19.8.08

change...

i actually started out writing this post in response to a song a i heard on the radio the other day, but it kind of turned into something else, which i believe is a God-thing (as i like to say sometimes)...i'll write about that next time

in other news, i hate packing...

it's true...no matter how excited i am about where i'm going on a trip to (even if i was going to the moon), i despise it

packing always entails being organized...having a gigantic list of what to pack, not to mention things to do before you can pack, like laundry, charging the video camera, going to the store to buy a ton of stuff for the trip and running a million other little errands, cleaning the house, making arrangements for pets, etc, etc...

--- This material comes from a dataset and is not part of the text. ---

Neural-network predictions for known or invented materials

At the ML-HSE06 level, Y4Pu9Ni4Pt3O36 (No. 6) shows an estimated electronic band gap of 1.07 eV.

According to ML-r2SCAN, RhCu47Sn16 (No. 8) has a plasma energy of 4.31 eV.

organizing things is not something i am always good at, but something that is absolutely required for me to exist and function on a day to day basis...without my dry-erase board on the fridge of things to do, people to call, places to go, i wouldn't make it...seriously...thankfully i have a husband who is actually GOOD at organizing, so he helps tremendously when it comes to getting ready for a big trip

as a graduation gift for Paul (and sort-of a second honeymoon for us both), our family and friends bought us a cruise vacation to the Western Carribean, specifically Cozumel...i have been to the Riviera Maya before and i've seen Tulum and Cancun and that whole area, but i only got to see the island of Cozumel from the shore...i never actually stepped foot on it, but how i wanted to! now we get to go...its pretty crazy to think that only 5 months ago, we were in Belize on a tropical vacation for our honeymoon, and a week ago we were in Knoxville, TN on a paid-for by the Guard conference trip...and now this...God has really used people in our lives to bless our socks off...without their help, none of the trips we've taken would have been possible...if you're reading this, and you helped with any of these trips, THANK YOU!!!!!!!!!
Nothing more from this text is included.